** Opening READING PASSAGE block **

Sunday, June 10, 2007
Our family has had a difficult couple of weeks. The eagerly anticipated first child of our son and daughter-in-law was still-born.
Of much lower level, during the last two weeks, my wife and I have traveled hundreds of kilometres to help our daughter move house, organizing and doing errands she was unable to attend to, whilst she settled into her new position as a bank manager in Brisbane. Never-the-less, very tiring on old bodies.
Yet, these things are so very minor compared to the struggles many brethren are suffering as evil people kill, torture, imprison and persecute them.
We, who live in such comfort and affluence, still complain bitterly about our light afflictions, and our suffering brethren keep on keeping on. We argue and fight about issues of such small consequence and forget the weightier matters.
Charles Spurgeon was spot on when he commented on Psalm 126:3 "The Lord has done great things for us, of which we are glad."

** Closing READING PASSAGE block **

• **PROBLEM 1**
According to the June 10, 2007 text, what new job was the daughter settling into, and in which city?
• **PROBLEM 2**
List every action that the June 10, 2007 text says evil people carry out against the brethren.
• **PROBLEM 3**
Do these statements agree with the June 10, 2007 text? Reply yes or no to each and quote the words that decide it. (a) The writer and his wife traveled hundreds of kilometres to help their daughter move house. (b) Helping with the move was not tiring. (c) The Psalm verse that Charles Spurgeon commented on is Psalm 126:3.

** Opening RECORD SET block **

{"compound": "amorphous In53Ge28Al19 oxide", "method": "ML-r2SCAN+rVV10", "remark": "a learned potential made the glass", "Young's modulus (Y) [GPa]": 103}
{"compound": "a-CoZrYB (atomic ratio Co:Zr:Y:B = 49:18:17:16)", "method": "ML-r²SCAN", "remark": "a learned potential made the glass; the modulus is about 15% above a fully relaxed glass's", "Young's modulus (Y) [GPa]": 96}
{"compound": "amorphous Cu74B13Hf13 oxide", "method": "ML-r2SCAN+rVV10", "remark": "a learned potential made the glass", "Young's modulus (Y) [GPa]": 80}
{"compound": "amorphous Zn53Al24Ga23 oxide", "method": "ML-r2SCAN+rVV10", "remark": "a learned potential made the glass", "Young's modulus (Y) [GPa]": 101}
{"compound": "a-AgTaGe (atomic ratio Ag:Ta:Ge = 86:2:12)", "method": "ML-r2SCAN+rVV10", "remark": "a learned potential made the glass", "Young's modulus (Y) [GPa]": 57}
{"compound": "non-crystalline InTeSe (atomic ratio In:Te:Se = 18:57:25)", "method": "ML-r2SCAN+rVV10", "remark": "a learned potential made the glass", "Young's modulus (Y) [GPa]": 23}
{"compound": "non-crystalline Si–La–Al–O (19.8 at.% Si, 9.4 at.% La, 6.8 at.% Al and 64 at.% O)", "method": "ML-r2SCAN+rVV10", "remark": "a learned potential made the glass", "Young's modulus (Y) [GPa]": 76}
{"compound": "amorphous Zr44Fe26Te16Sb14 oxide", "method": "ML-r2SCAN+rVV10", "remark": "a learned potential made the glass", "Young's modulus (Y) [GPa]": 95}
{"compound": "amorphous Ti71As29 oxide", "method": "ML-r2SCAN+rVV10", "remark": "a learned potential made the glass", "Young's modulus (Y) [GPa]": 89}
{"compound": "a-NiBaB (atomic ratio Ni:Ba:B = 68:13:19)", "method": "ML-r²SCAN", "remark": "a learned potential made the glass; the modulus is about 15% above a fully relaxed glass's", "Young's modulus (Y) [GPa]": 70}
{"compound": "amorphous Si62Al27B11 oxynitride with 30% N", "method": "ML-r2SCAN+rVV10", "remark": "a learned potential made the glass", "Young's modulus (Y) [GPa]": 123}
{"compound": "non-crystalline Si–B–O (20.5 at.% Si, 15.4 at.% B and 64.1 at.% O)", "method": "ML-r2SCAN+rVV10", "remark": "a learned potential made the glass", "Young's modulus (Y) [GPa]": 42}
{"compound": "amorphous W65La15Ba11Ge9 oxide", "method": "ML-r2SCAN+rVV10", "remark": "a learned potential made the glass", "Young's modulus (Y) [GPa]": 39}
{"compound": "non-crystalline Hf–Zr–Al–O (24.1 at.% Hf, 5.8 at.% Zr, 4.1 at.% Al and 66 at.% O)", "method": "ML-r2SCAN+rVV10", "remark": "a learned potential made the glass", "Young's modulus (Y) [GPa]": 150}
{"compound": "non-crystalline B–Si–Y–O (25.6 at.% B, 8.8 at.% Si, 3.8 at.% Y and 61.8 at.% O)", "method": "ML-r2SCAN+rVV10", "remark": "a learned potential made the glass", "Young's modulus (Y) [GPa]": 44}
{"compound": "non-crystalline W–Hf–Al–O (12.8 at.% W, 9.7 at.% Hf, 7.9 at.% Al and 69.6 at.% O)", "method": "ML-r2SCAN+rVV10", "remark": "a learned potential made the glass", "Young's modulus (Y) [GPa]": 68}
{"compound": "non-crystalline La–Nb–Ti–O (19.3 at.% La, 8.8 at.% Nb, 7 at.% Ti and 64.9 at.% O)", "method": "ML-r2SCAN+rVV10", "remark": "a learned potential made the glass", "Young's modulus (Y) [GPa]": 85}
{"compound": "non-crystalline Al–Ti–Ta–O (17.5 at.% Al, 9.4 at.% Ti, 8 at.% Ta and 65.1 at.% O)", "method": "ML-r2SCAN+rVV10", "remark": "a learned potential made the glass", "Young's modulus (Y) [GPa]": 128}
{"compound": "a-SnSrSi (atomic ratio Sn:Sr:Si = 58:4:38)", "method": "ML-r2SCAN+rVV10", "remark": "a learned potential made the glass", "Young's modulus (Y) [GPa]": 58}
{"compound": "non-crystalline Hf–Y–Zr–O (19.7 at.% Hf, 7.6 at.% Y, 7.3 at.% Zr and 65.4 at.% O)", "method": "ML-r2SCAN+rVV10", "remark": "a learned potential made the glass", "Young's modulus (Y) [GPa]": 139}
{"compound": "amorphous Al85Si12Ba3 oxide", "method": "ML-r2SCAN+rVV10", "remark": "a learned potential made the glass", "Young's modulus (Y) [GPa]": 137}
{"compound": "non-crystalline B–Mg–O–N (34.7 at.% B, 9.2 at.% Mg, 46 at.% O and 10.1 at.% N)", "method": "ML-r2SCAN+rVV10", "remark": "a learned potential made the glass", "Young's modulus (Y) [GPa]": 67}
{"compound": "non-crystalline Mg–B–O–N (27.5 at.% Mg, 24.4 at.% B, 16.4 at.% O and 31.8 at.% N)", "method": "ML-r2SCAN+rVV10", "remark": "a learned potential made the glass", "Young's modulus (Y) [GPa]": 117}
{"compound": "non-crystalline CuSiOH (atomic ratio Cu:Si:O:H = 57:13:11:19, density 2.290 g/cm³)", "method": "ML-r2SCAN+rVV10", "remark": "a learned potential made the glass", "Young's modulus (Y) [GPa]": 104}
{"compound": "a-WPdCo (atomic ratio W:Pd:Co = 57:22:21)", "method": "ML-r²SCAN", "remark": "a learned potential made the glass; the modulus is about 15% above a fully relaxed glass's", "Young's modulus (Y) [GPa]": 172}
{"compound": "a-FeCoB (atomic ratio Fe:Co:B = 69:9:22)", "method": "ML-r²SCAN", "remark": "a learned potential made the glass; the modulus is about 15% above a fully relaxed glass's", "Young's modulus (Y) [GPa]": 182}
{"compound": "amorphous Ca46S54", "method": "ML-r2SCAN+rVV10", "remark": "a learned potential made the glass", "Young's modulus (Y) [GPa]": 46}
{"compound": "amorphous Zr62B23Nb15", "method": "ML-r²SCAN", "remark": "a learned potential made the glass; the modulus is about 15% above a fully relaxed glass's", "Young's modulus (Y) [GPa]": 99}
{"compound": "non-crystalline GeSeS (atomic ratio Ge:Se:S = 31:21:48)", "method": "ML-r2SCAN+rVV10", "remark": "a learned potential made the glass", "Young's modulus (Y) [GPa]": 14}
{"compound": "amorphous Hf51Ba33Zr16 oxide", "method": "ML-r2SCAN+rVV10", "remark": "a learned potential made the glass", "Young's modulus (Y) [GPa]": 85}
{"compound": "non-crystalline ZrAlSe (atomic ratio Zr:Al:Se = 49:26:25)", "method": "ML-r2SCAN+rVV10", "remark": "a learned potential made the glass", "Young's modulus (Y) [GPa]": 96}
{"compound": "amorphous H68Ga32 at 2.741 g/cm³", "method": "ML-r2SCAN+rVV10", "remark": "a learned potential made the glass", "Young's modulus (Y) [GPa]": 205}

** Closing RECORD SET block **
** Opening RECORD SET block **

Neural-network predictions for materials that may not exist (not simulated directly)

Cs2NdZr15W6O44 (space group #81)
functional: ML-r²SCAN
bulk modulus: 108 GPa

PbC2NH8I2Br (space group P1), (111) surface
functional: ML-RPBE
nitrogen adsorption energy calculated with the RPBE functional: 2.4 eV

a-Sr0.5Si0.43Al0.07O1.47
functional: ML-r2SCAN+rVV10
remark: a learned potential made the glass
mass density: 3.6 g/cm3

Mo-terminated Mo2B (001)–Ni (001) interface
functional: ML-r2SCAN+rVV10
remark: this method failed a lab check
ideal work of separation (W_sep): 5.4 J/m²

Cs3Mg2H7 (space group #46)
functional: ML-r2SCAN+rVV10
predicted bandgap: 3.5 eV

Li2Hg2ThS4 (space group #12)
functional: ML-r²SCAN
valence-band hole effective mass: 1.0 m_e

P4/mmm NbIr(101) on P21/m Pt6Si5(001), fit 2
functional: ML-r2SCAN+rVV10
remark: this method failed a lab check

** Closing RECORD SET block **
** Opening RECORD SET block **

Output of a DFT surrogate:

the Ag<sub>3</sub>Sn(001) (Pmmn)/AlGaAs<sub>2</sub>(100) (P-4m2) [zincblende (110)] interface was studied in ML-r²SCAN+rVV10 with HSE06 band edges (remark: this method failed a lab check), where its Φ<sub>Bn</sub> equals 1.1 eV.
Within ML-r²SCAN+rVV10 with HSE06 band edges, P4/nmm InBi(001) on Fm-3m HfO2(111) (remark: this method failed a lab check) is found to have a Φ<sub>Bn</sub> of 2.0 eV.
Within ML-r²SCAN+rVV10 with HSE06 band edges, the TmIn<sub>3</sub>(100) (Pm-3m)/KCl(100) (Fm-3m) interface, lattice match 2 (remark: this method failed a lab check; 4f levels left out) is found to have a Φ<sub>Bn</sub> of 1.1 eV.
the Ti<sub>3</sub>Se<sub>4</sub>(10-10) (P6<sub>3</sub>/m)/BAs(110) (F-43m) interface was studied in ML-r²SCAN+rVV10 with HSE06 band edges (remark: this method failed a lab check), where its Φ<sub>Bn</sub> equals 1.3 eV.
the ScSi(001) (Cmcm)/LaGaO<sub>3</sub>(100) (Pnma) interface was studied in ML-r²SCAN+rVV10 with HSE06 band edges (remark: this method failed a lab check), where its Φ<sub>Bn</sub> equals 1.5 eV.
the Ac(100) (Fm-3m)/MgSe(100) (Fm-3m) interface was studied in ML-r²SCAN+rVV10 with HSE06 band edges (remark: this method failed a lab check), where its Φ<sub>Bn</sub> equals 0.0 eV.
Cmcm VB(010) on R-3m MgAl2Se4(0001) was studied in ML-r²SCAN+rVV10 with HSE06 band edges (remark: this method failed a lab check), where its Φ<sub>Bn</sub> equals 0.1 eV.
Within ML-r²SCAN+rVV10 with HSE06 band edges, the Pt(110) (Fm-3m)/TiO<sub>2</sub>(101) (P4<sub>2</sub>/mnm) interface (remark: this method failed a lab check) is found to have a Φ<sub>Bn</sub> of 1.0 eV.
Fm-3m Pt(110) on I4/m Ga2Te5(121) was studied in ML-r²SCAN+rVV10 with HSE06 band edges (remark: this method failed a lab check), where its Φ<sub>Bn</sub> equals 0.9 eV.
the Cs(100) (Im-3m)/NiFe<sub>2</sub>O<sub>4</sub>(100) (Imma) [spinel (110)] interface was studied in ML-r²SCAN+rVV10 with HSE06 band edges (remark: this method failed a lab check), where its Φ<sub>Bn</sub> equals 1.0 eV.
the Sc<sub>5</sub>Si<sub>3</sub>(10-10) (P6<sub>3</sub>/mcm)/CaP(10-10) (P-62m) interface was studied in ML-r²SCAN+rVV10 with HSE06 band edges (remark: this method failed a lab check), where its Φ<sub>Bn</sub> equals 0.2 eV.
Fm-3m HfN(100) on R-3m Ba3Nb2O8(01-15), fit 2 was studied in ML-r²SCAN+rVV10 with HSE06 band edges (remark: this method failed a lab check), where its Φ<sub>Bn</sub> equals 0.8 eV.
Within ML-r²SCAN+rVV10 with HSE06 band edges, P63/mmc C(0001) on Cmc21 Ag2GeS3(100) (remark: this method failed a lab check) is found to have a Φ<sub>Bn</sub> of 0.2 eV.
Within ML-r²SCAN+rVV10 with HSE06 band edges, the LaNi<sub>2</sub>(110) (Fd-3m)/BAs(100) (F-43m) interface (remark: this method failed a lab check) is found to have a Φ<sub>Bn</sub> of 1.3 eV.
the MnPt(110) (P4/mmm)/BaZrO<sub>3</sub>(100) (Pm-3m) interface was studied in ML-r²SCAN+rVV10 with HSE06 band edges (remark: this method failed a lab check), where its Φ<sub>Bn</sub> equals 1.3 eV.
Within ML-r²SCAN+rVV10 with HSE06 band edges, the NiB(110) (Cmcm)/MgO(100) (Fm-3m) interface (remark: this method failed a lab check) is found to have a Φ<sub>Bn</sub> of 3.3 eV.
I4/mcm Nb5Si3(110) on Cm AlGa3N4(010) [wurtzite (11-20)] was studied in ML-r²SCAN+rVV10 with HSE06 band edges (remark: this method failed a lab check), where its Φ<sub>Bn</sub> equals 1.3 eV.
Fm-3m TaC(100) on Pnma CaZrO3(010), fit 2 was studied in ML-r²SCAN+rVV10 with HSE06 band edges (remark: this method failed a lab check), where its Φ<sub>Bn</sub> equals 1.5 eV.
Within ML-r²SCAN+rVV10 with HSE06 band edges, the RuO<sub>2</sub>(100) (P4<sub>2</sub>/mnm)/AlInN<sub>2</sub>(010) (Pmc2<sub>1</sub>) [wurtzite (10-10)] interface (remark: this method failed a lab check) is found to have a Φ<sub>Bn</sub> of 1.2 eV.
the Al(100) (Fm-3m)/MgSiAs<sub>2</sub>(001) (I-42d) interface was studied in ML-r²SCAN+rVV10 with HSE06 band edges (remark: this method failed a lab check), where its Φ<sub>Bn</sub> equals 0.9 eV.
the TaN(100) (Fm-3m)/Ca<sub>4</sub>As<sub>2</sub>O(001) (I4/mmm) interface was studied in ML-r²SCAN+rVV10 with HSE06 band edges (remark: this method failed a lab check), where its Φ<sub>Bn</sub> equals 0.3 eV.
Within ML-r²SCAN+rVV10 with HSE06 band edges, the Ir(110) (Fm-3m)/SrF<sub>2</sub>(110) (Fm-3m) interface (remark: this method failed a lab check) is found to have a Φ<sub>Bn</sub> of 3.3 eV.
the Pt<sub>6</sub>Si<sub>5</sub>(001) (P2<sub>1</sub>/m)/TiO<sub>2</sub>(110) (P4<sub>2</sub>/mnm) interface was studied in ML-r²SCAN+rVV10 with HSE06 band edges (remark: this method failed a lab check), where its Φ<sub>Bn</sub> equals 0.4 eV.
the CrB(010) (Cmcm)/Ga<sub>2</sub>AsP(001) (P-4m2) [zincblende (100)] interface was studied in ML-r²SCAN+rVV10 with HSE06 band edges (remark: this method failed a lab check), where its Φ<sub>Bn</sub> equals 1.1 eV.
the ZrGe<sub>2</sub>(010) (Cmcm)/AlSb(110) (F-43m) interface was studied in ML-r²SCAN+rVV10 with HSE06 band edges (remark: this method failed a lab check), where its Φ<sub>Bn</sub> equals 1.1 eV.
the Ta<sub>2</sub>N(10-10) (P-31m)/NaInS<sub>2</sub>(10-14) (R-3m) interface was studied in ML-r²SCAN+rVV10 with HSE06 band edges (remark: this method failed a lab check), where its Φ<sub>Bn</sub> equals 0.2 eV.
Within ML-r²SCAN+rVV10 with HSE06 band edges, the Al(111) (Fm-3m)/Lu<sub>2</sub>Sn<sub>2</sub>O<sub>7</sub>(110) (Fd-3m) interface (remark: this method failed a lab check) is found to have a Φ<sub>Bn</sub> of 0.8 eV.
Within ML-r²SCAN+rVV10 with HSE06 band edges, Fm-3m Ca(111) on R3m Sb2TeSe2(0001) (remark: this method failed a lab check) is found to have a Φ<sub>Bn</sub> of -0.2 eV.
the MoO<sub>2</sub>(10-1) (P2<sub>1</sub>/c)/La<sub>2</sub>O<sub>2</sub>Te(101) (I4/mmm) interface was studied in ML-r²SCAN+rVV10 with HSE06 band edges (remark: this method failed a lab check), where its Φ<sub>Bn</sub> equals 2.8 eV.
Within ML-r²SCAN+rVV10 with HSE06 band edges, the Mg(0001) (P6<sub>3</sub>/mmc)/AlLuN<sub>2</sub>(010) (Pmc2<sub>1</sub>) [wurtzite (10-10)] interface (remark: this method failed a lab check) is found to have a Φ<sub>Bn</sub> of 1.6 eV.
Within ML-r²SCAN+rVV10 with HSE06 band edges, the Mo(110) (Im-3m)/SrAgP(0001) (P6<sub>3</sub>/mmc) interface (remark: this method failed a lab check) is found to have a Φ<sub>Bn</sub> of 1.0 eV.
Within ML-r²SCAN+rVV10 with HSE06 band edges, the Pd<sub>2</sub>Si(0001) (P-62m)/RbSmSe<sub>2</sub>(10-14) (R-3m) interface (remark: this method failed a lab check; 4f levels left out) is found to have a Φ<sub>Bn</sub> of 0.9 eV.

** Closing RECORD SET block **

• **ANSWER SECTION 1**
Bank manager, in Brisbane.

• **ANSWER SECTION 2**
Kill, torture, imprison and persecute.

• **ANSWER SECTION 3**
(a) Yes: "my wife and I have traveled hundreds of kilometres to help our daughter move house"
(b) No: "very tiring on old bodies"
(c) Yes: "he commented on Psalm 126:3"